The World Crisis by Winston S. Churchill

The World Crisis by Winston S. Churchill

Author:Winston S. Churchill [Winston, Churchill]
Language: eng
Format: epub
ISBN: 978-0-7953-3154-1
Publisher: RosettaBooks
Published: 2013-09-05T16:00:00+00:00


After all these perturbations, alarums and excursions among the Germans, we must now return to the Russian side.

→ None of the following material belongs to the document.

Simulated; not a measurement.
{"formula": "Cs2RbPtO2", "space_group": "Pnnm", "property": "refractive index and optical absorption", "method": {"name": "r²SCAN+rVV10 by independent particles, moved to HSE06's gap, without excitons, local fields, phonons or spin–orbit coupling", "program": "dft", "known_error": "We have no test on magnets, and in our tests on 54 other crystals with direct gaps over 1.2 eV, it missed the refractive index measured below the gap by 3% on average."}, "notes": ["Spin–orbit coupling, which is left out, may change the gap and this spectrum.", "The onsets share the error of HSE06's gap. In our one test on a magnet of a 4d or 5d metal HSE06's gap was about 2 eV wider than the measured one, and in 44 magnetic insulators of 3d metals it missed by 0.7 eV on average.", "The remaining notes are on the crystal's structure and ground state.", "Without a U, the gap in r²SCAN+rVV10 of a compound with moments on an open d shell can be several times too narrow.", "The magnetic orders were compared without spin–orbit coupling, which is strong on Pt, and can change which is lowest.", "r²SCAN+rVV10 can choose the wrong magnetic order, or give one to a crystal that really has none."], "caution": "Some of these results are doubtful; see the notes after them.", "values": {"refractive_index_at_long_wavelengths": 2.03, "electronic_permittivity": 4.14, "refractive_index_at_589_nm": 1.89, "refractive_index_at_589_nm_by_polarisation": {"along a": 1.86, "along b": 1.93, "along c": 1.89}, "birefringence_at_long_wavelengths": 0.07, "birefringence_at_589_nm": 0.081, "abbe_number": null, "onset_of_direct_absorption_at_1_per_μm_eV": 1.68, "onset_above_band_gap_eV": 0.09, "onset_of_direct_absorption_at_10_per_μm_eV": 1.72, "direct_absorption_at_589_nm_per_μm": 0.4, "efficiency_of_an_ideal_solar_cell_0.5_μm_thick_by_direct_absorption_percent": 13.2}, "structure": {"cell": {"a": 6.195, "b": 11.28, "c": 4.574}, "sites": [["Cs", "4g", 0.3955, 0.2351, 0], ["Rb", "2a", 0, 0, 0], ["Pt", "2c", 0, 0.5, 0], ["O", "4g", 0.2534, 0.6009, 0]], "relaxed_in": "r²SCAN+rVV10", "starting_structure": "a calculated one from the Alexandria database"}, "ground_state": {"method": "r²SCAN+rVV10", "program": "dft", "energy_above_hull_meV_per_atom": 20, "magnetic_order": "antiferromagnetic"}, "notes_on_the_results": {"notes": ["Every transition is moved up by 1.32 eV, which makes the least direct gap 1.68 eV, as in HSE06. The band gap in HSE06 is 1.59 eV, and without phonons nothing is absorbed between the two.", "The transition across r²SCAN+rVV10's least direct gap is forbidden or nearly so: its Kane energy 2|p|²/m is under 0.01 eV. The first transition at that point whose mean Kane energy is 1 eV or more lies 2.47 eV higher. But absorption is strong just above that gap, so the transition across the least direct gap doesn't describe the edge.", "Up to 9 eV, the mean ε₂, smoothed by 0.1 eV, has peaks of 0.30 at 2.7 eV, 6.2 at 4.2 eV and 3.9 at 5.5 eV.", "Light of 589 nm lies above the direct gap, so the index there is the real part of a complex one, which we haven't tested and which can change fast with the wavelength. The mean index rises by 0.3769 from 656 to 486 nm, for an Abbe number of 2.4, which doesn't count, since the crystal absorbs at or near those wavelengths.", "Sunlight (AM1.5G) offers 25.8 mA/cm² above the band gap of 1.59 eV, of which a film 500 nm thick on a mirror, with no reflection at its front, absorbs 11.3 by direct transitions. With only the radiative loss of a perfect absorber with that gap, a film's efficiency would be 13.2%. That is as uncertain as the absorption near the edge.", "The shift exceeds the gap that it corrects, so the strength of the absorption near the edge is uncertain. Where that absorption is strong, the index is uncertain too, even at long wavelengths. In a magnet one shift for all transitions is crude, and those within an ion's own shell, which colour many such crystals, are missing. If p, d or f levels of Pt form a band edge, spin–orbit coupling mixes them, which can brighten a weak or forbidden transition, though not one that parity forbids.", "The order of its spins splits polarisations that the given structure makes alike, so the spread of the onsets is unsure, and the birefringence may owe something to that order.", "HSE06 can hold up moments and open a false gap in a compound of a 4d or 5d metal that is really a metal, as many ruthenates and molybdates are."]}, "run_times": {"this_property": ["HSE06 single point with band energies (24 atoms, 16 k-points, bands at 6 k-points, spin-polarised): 74 s on 32 vCPUs (Intel Xeon).", "r²SCAN+rVV10 single point with independent-particle optics (24 atoms, 60 k-points, 30-point k-mesh for the optics, 249 bands, k·p interpolation between the k-points, spin-polarised): 3.6 min on 16 vCPUs (Intel Xeon).", "r²SCAN+rVV10 single point with independent-particle optics (24 atoms, 60 k-points, 1 k-point for the optics, 51 empty bands, spin-polarised): 63 s on 16 vCPUs (Intel Xeon).", "Together these used 1.9 vCPU-hours."]}}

Rennenkampf and his Generals had been staggered by the Battle of Gumbinnen. They had felt the grip as it seemed of a terrible foe closing upon them. Suddenly, for no reason which they could perceive the grip had relaxed. The Germans had retreated; they had vanished completely away; they had abandoned the field leaving their dead and wounded behind. Where had they gone? That might be found out later. Why had they gone? There, was the mystery. But there was one explanation; an explanation gratifying to Russian sentiment, comforting to their highest hopes. The repulse, the heavy losses of Mackensen’s corps had communicated a panic to the German army. They knew they were beaten. They had accepted the fact that they were absolutely outnumbered by the might of Russia. They were retreating with all speed and preserving their forces for a struggle far inside their own country. A surge of intense relief and elation rose in the Russian Command. Henceforth they had beaten troops in front of them; troops who had not merely lost a battle, but thrown away a victory almost in their grasp; troops obeying an inexorable strategic compulsion to retreat.

Let us then sum up the consequences of Gumbinnen. It induced Prittwitz to break off the battle and propose a retirement to the Vistula. It provoked Moltke to supersede Prittwitz. It inspired Moltke to appoint Hindenburg and Ludendorff, and thereby set in motion the measureless consequences that followed from that decision. It procured from Hoffmann and the staff of the Eighth Army the swift and brilliant combination of movements which dictated the Battle of Tannenberg. It imparted to the Russian Command a confidence which was in no way justified. It gave them an utterly false conception of the character, condition and intentions of their enemy. It lured Jilinski to spur on Samsonov’s marching army. It lured Samsonov to deflect his advance more to the West and less to the North, i.e. farther away from Rennenkampf, in the hopes of a greater scoop-up of the defeated Germans. It persuaded Rennenkampf to dawdle for nearly three days on the battlefield in order to let Samsonov’s more ambitious movement gain its greatest effect, and it led Jilinski to acquiesce in his strategic inertia.